Below you can see two java tests streaming contents from a source zip to a target zip. The first one accepts any InputStream
as a source (which is what I need, as I get my data directly from the network) and fails processing zip entries with unknown (-1
) size.
The second test knows how to handle entries with unknown (-1
) size, but can only handle streams originating from a local file (which is not what I need - it's only here to proof, that the zip files in question are not corrupt).
There's a lot of example online for handling local zip files - but very few about dealing with network streams, which is why I have a very hard time finding a solution to this.

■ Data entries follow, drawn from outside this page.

cubic NiCu in Pm-3m, no. 221, constrained to the NiAl lattice | DFT-PBE (remark: without LO-TO splitting) | highest Γ-point phonon frequency 230 cm-1
Mo2SeS3, freestanding sheet, uniaxial Δa/a_0 = +1.6%, with a the shortest lattice vector | DFT-PBEsol | electron effective mass 0.47 mₑ
Pb2TiRuO6 in Pmm2, +1.6% biaxial strain in the (001) plane, other dimensions held | DFT (r2SCAN) | maximum local spin moment 1.091 Bohr magnetons
rhombohedral TaNb2C3 in R32, no. 155, under uniaxial strain of -1.5% in the [0001] direction | DFT-PBEsol | atomic volume 11.2 Å³/atom
NiO, sheet | DFT-PBEsol | electronic density of states near the Fermi level (within about 0.2 eV) 0.703 states/eV per atom | electron spin polarization in an energy window around E_F -37.79 % | maximum local spin moment 0.850 Bohr magnetons
FeB-type HfSi in Pnma, no. 62 | optB86b-vdW | electronic density of states near the Fermi level (within about 0.2 eV) 0.202 states/eV per atom
orthorhombic KLaHf2O6 in Amm2, no. 38 | HSE06@PBE | calculated band gap 5.49 eV
hexagonal GeO2 | MACE-MPA-0 (machine-learned potential) | atomic volume 14.4 Å³/atom; vs experiment: volume 13.54 Å³/atom (298 K, diffraction)
AuLi5Cl6 in R3, +2.4% uniaxial strain along [0001], other dimensions held | DFT-PBE | E_strained − E_unstrained 1.197 meV atom⁻¹ | axial stress under uniaxial loading (tensile positive) 0.917 GPa
tetragonal Zn2SSe in P-4m2, no. 115 | Stillinger-Weber (force field) | atomic volume 21.5 Å³/atom
CrF2 in P21/c, -1.2% biaxial strain in the (100) plane | PBE+D3(BJ) | maximum local spin moment 3.049 Bohr magnetons | E_strained − E_unstrained 0.984 meV atom⁻¹ | avg. in-plane stress (+ = tension) -0.918 GPa; vs experiment: unstrained CrF2 (P21/c): ordered moment 3.96 μB (for Cr, 4.2 K)
rhombohedral AsSbSe3 in R3m, no. 160 | DFT (r2SCAN) | m_h* (harmonic average over directions) 0.455 mₑ
rhombohedral Fe3Co3Si2 in R3m, no. 160, under biaxial strain of -4.5% in the (0001) plane, other dimensions fixed | PET-OMat-S (machine-learned potential) | E_strained − E_unstrained 77.36 meV atom⁻¹ | avg. in-plane stress (+ = tension) -27.80 GPa
SnSi13 in R3 | GFN1-xTB (tight binding) | C13 48.43 GPa | C33 159.1 GPa | C44 39.72 GPa | Poisson's ratio ν_H in the Hill approximation 0.278 | calculated Vickers hardness (empirical relation) 6.698 GPa | polycrystalline longitudinal sound velocity 7.517 km s⁻¹
tetragonal Fe2P in P4/nmm, no. 129 | PET-OMat-S (machine-learned potential) | atomic volume 11.2 Å³/atom; vs experiment: Fe2P (P-62m): volume 11.46 Å³/atom (295 K, diffraction)
orthorhombic RuCu3 in Pmmm, no. 47 | DFT-PBE | heat of formation 0.21 eV/atom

The error thrown by the first example is Stream Zip files: java.util.zip.ZipException: invalid entry size (expected 0 but got 419 bytes)
Here's my code:
package de.ftk.threemf.mesh;
import lombok.extern.slf4j.Slf4j;
import org.apache.commons.io.IOUtils;
import org.junit.jupiter.api.Test;
import java.io.FileOutputStream;
import java.io.IOException;
import java.io.InputStream;
import java.io.OutputStream;
import java.nio.file.Files;
import java.nio.file.Path;
import java.util.Date;
import java.util.Enumeration;
import java.util.zip.*;
@Slf4j
public class ZipStreamTests {
@Test
public void generalizedStreamZipTest() throws IOException {
Path path = Path.of("testdata/brokenzip/trex.3mf");
InputStream in = Files.newInputStream(path);
OutputStream out = Files.newOutputStream(Path.of("testoutput/ziptest.3mf"));
ZipInputStream zipInputStream = new ZipInputStream(in);
ZipEntry zipEntry;
CheckedOutputStream checkedOutputStream = new CheckedOutputStream(out, new Adler32());
ZipOutputStream zipOutputStream = new ZipOutputStream(checkedOutputStream);
while ((zipEntry = zipInputStream.getNextEntry()) != null) {
log.info("zip file contains: {} modified on {}", zipEntry.getName(), new Date(zipEntry.getTime()));
zipOutputStream.putNextEntry(zipEntry);
log.info("expecting " + zipEntry.getSize() + " bytes");
IOUtils.copy(zipInputStream, zipOutputStream);
zipOutputStream.closeEntry();
zipInputStream.closeEntry();
}
zipInputStream.close();
zipOutputStream.finish();
zipOutputStream.close();
in.close();
out.close();
}
@Test
public void fileStreamZipTest() throws IOException {
ZipFile zipFile = new ZipFile("testdata/brokenzip/trex.3mf");
final ZipOutputStream zos = new ZipOutputStream(new FileOutputStream("testoutput/ziptest.3mf"));
for (Enumeration<? extends ZipEntry> e = zipFile.entries(); e.hasMoreElements(); ) {
ZipEntry entryIn = e.nextElement();
log.info("zip file contains: {} modified on {}", entryIn.getName(), new Date(entryIn.getTime()));
ZipEntry zipEntry = new ZipEntry(entryIn.getName());
log.info("expecting " + zipEntry.getSize() + " bytes");
zos.putNextEntry(zipEntry);
InputStream is = zipFile.getInputStream(entryIn);
byte[] buf = new byte[1024];
int len;
while ((len = (is.read(buf))) > 0) {
zos.write(buf);
}
zos.closeEntry();
}
zos.close();
}
}
Hint: A 3MF
file is a ZIP
file containing 3D-Models.
Upvotes: 3
Views: 4313
Reputation: 176
Even as recent as jdk-1.8.0_341, there still seems to be a bug related to ZIP64 in ZipInputStream
.
It triggers under these conditions:
ZipInputStream
interprets the data descriptor as 32-bit despite the local file header being ZIP64 and therefore reads the file size incorrectly. The culprit is here in the readEnd()
method:
if ((flag & 8) == 8) {
/* "Data Descriptor" present */
if (inf.getBytesWritten() > ZIP64_MAGICVAL ||
inf.getBytesRead() > ZIP64_MAGICVAL) {
// ZIP64 format
...
A bug fix should look something like this:
if ((flag & 8) == 8) {
/* "Data Descriptor" present */
if (/* file header was ZIP64*/) {
// ZIP64 format
...
The exception is only thrown once all of the file data is read and ZipInputStream
attempts to close and verify the ZipEntry
sizes, and CRC. So the stream may be manually advanced using reflection to recover from the error.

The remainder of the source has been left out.